Before we plunge into the details of how Tcl/Tk, Perl/Tk, and Python/Tkinter connect to the Oracle database, let's take a step back and examine why we might choose a scripted GUI solution in the first place, as opposed to choosing the web, Java, and Linux solutions we'll cover in later chapters.
Anyone who's struggled to write even a simple interactive, forms-based program using the C curses libraries or the Hungarian notation of the Windows 3.1 API knows that even the most basic table maintenance program can require thousands of lines of frustrating code.

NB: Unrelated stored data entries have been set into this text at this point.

Computed values

SiO2 layer on Si(001), Si dangling bond (backed by three Si, a centre of the Pb family) near the interface, 0.9 Å into the Si from interface 1, total charge +1, reaction: Si-H + H in a bond of the channel → bare Si + H2 / r2SCAN + harmonic transition-state theory (remark: one path at one site in one model; the H2 is bound to the site; may include a change elsewhere in the stack; only H's modes are counted; no tunnelling; the same calculation in HSE06 missed its lab check) / kinetic isotope effect on the forward rate, hydrogen over deuterium (at 125 °C) 3.2 / kinetic isotope effect on the forward rate, hydrogen over deuterium (at 400 °C) 2.0 / kinetic isotope effect on the reverse rate, hydrogen over deuterium (at 125 °C) 4.1 / kinetic isotope effect on the reverse rate, hydrogen over deuterium (at 400 °C) 2.6
Si dangling bond with mixed back-bonding (two C, one N) near nitrided-SiO₂-covered 4H-SiC(11-20), 0.6 Å into the 4H-SiC from interface 1, total charge 0, reaction: Si-H → H in one of that atom's back bonds / r2SCAN + harmonic transition-state theory (remark: one path at one site in one model; the bonds that change differ from those named; only H's modes are counted; no tunnelling; the same calculation in HSE06 missed its lab check) / kinetic isotope effect on the forward rate, hydrogen over deuterium (at 125 °C) 1.8 / kinetic isotope effect on the forward rate, hydrogen over deuterium (at 400 °C) 1.6 / kinetic isotope effect on the reverse rate, hydrogen over deuterium (at 125 °C) 2.4 / kinetic isotope effect on the reverse rate, hydrogen over deuterium (at 400 °C) 1.9
regular Hf-O bond near the interface of amorphous HfO2 on monolayer WSe2, 2.4 Å into the amorphous HfO2 from interface 1, total charge 0, reaction: Hf-O + H2O → Hf-OH + H-O / r2SCAN+rVV10 + harmonic transition-state theory (remark: one path at one site in one model; only H's modes are counted, with one too many at the saddle; no tunnelling; not checked against measurements) / kinetic isotope effect on the forward rate, hydrogen over deuterium (at 125 °C) 2.0 / kinetic isotope effect on the forward rate, hydrogen over deuterium (at 400 °C) 1.5
an O vacancy near the interface of amorphous HfO2 on amorphous In3GaZn2O8, 6.0 Å into the amorphous HfO2 from interface 2, total charge +1, reaction: H in the O vacancy → the vacancy + H on a nearby anion / r2SCAN + harmonic transition-state theory (remark: one path at one site in one model; may include a change elsewhere in the stack; a lower spin state wasn't relaxed; only H's modes are counted; no tunnelling; not checked against measurements) / kinetic isotope effect on the forward rate, hydrogen over deuterium (at 125 °C) 1.6 / kinetic isotope effect on the forward rate, hydrogen over deuterium (at 400 °C) 1.5
a Ge dangling bond (backed by three Ge) near the interface of GeO2 on Ge(001), 0.9 Å into the Ge from interface 1, total charge 0, reaction: Ge-H + H′2 → Ge-H′ + HH′ / r2SCAN + harmonic transition-state theory (remark: one path at one site in one model; only H's modes are counted; no tunnelling; not checked against measurements) / kinetic isotope effect on the forward rate, hydrogen over deuterium (at 125 °C) 3.2 / kinetic isotope effect on the forward rate, hydrogen over deuterium (at 400 °C) 2.5 / kinetic isotope effect on the reverse rate, hydrogen over deuterium (at 125 °C) 2.9 / kinetic isotope effect on the reverse rate, hydrogen over deuterium (at 400 °C) 2.4
silicon dangling bond with two Si neighbors and one O neighbor, near the interface of a HfO2/SiO2 bilayer on Si(001), 0.6 Å into the Si from interface 1, the upper (001) face of Si against SiO2, total charge 0, reaction: Si• + H2 → Si-H + H / r2SCAN + harmonic transition-state theory (remark: one path at one site in one model; the released atom ends up bonded, not free; only H's modes are counted; no tunnelling; the same calculation in HSE06 missed its lab check) / kinetic isotope effect on the forward rate, hydrogen over deuterium (at 125 °C) 5.2 / kinetic isotope effect on the forward rate, hydrogen over deuterium (at 400 °C) 3.0 / kinetic isotope effect on the reverse rate, hydrogen over deuterium (at 125 °C) 3.6 / kinetic isotope effect on the reverse rate, hydrogen over deuterium (at 400 °C) 2.2
Si dangling bond (backed by one Ge, one O and one Si) near the interface of HfO2/SiO2 on Si0.75Ge0.25(001) strained to Si, 0.6 Å into the Si0.75Ge0.25 from interface 1, the upper (001) face of Si0.75Ge0.25 against SiO2, total charge 0, reaction: Si-H + H2O → Si-OH + H2 / r2SCAN + harmonic transition-state theory (remark: one path at one site in one model; only H's modes are counted, with one too many at the saddle; no tunnelling; not checked against measurements) / kinetic isotope effect on the forward rate, hydrogen over deuterium (at 125 °C) 1.1 / kinetic isotope effect on the forward rate, hydrogen over deuterium (at 400 °C) 1.1
V_O defect in the interface region of a-HfO2 on a-InGa3Zn2O8, 1.7 Å into the amorphous InGa3Zn2O8 from interface 2, total charge +2, reaction: H in the O vacancy + H on a nearby anion → the vacancy + H2 / r2SCAN + harmonic transition-state theory (remark: one path at one site in one model; only H's modes are counted; no tunnelling; not checked against measurements) / kinetic isotope effect on the forward rate, hydrogen over deuterium (at 125 °C) 3.6 / kinetic isotope effect on the forward rate, hydrogen over deuterium (at 400 °C) 2.3 / kinetic isotope effect on the reverse rate, hydrogen over deuterium (at 125 °C) 2.6 / kinetic isotope effect on the reverse rate, hydrogen over deuterium (at 400 °C) 2.2
a Si dangling bond (backed by three Si) near the interface of SiO2 on Si0.75Ge0.25(001) strained to Si, 0.8 Å into the Si0.75Ge0.25 from interface 2, total charge 0, reaction: Si-H + HF → Si-F + H2 / r2SCAN + harmonic transition-state theory (remark: one path at one site in one model; only H's modes are counted; no tunnelling; not checked against measurements) / kinetic isotope effect on the forward rate, hydrogen over deuterium (at 125 °C) 3.3 / kinetic isotope effect on the forward rate, hydrogen over deuterium (at 400 °C) 2.3 / kinetic isotope effect on the reverse rate, hydrogen over deuterium (at 125 °C) 2.2 / kinetic isotope effect on the reverse rate, hydrogen over deuterium (at 400 °C) 2.0
N vacancy near the interface of Si3N4 on the polar faces of GaN, 3.4 Å into the amorphous Si3N4 from interface 1, the Ga face, (0001), of GaN against Si3N4, total charge +1, reaction: the N vacancy + H2 → 2 H on its cations / r2SCAN + harmonic transition-state theory (remark: one path at one site in one model; only H's modes are counted; no tunnelling; not checked against measurements) / kinetic isotope effect on the forward rate, hydrogen over deuterium (at 125 °C) 1.7 / kinetic isotope effect on the forward rate, hydrogen over deuterium (at 400 °C) 1.8 / kinetic isotope effect on the reverse rate, hydrogen over deuterium (at 125 °C) 1.7 / kinetic isotope effect on the reverse rate, hydrogen over deuterium (at 400 °C) 1.5
an O vacancy near the interface of amorphous SiO2 on amorphous InGaZnO4, 5.9 Å into the amorphous SiO2 from interface 2, total charge +1, reaction: Si-H-Si → Si-Si + H on a nearby anion / r2SCAN + harmonic transition-state theory (remark: one path at one site in one model; only H's modes are counted; no tunnelling; not checked against measurements) / kinetic isotope effect on the forward rate, hydrogen over deuterium (at 125 °C) 2.3 / kinetic isotope effect on the forward rate, hydrogen over deuterium (at 400 °C) 1.8 / kinetic isotope effect on the reverse rate, hydrogen over deuterium (at 125 °C) 4.3 / kinetic isotope effect on the reverse rate, hydrogen over deuterium (at 400 °C) 2.5
a regular Al-O bond near the interface of Al2O3 on As-terminated In0.5Ga0.5As(001), 1.0 Å into the amorphous Al2O3 from interface 1, the upper As-terminated (001) face of In0.5Ga0.5As against Al2O3, total charge 0, reaction: Al-O + H2O → Al-OH + H-O / r2SCAN + harmonic transition-state theory (remark: one path at one site in one model; the bonds that change differ from those named; the reactants have a lower arrangement; only H's modes are counted; no tunnelling; not checked against measurements) / kinetic isotope effect on the forward rate, hydrogen over deuterium (at 125 °C) 3.4 / kinetic isotope effect on the forward rate, hydrogen over deuterium (at 400 °C) 2.3
regular network O atom close to the interface of amorphous Al2O3 on amorphous In3GaZn2O8, 2.1 Å into the amorphous Al2O3 from interface 2, total charge +1, reaction: O-H → H on another O, sought towards the channel's middle / r2SCAN + harmonic transition-state theory (remark: one path at one site in one model; only H's modes are counted; no tunnelling; not checked against measurements) / kinetic isotope effect on the forward rate, hydrogen over deuterium (at 125 °C) 3.0 / kinetic isotope effect on the forward rate, hydrogen over deuterium (at 400 °C) 2.0
regular Zn-O bond near the a-Al2O3/a-InGaZn4O7 interface, 0.2 Å into the amorphous Al2O3 from interface 1, total charge 0, reaction: Zn-O + H2 → Zn-H + H-O / r2SCAN + harmonic transition-state theory (remark: one path at one site in one model; only H's modes are counted, with one too many at the saddle; no tunnelling; not checked against measurements) / kinetic isotope effect on the forward rate, hydrogen over deuterium (at 125 °C) 0.9 / kinetic isotope effect on the forward rate, hydrogen over deuterium (at 400 °C) 1.1 / kinetic isotope effect on the reverse rate, hydrogen over deuterium (at 125 °C) 1.2 / kinetic isotope effect on the reverse rate, hydrogen over deuterium (at 400 °C) 1.1
dangling bond on an N atom bonded to two Si, near Si3N4/polar-Al0.25Ga0.75N interfaces, 2.7 Å into the amorphous Si3N4 from interface 1, the metal face, (0001), of Al0.25Ga0.75N against Si3N4, total charge 0, reaction: N• + H2 → N-H + H / r2SCAN + harmonic transition-state theory (remark: one path at one site in one model; the released atom ends up bonded, not free; only H's modes are counted; no tunnelling; not checked against measurements) / kinetic isotope effect on the forward rate, hydrogen over deuterium (at 125 °C) 1.6 / kinetic isotope effect on the forward rate, hydrogen over deuterium (at 400 °C) 1.6 / kinetic isotope effect on the reverse rate, hydrogen over deuterium (at 125 °C) 2.5 / kinetic isotope effect on the reverse rate, hydrogen over deuterium (at 400 °C) 1.9
regular network O atom close to the interface of amorphous Al2O3 on amorphous InGa3Zn2O8, 6.3 Å into the amorphous InGa3Zn2O8 from interface 1, total charge +1, reaction: O-H → H on another O, sought towards the channel's middle / r2SCAN + harmonic transition-state theory (remark: one path at one site in one model; only H's modes are counted; no tunnelling; not checked against measurements) / kinetic isotope effect on the forward rate, hydrogen over deuterium (at 125 °C) 3.5 / kinetic isotope effect on the forward rate, hydrogen over deuterium (at 400 °C) 2.3 / kinetic isotope effect on the reverse rate, hydrogen over deuterium (at 125 °C) 3.4 / kinetic isotope effect on the reverse rate, hydrogen over deuterium (at 400 °C) 2.3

Once you've written a few such programs, however, you quickly realize you're doing much the same thing on each occasion, painting virtually identical command buttons and text panels onto standardized program frames, with the programs themselves often driven by predictably structured menu loops. To take advantage of this repetition, standardized libraries of reusable GUI code (widgets or controls) have evolved in order to make such GUI programs far easier to code.
In what the evolutionist Stephen J. Gould would call an example of preadaptation, scripted languages became virtually ideal vehicles for creating GUIs out of these widget code libraries. Each line of a VHLS (Very High Level Script) language can represent many hundreds of lines of C widget code. Therefore, the potential is there to turn a thousand-line C program into a functionally identical scripted program of just ten lines (or even less, if you're a fan of obfuscation). By decreasing code length in this way, you'll save, by orders of magnitude, both time and the need to support lengthy programs.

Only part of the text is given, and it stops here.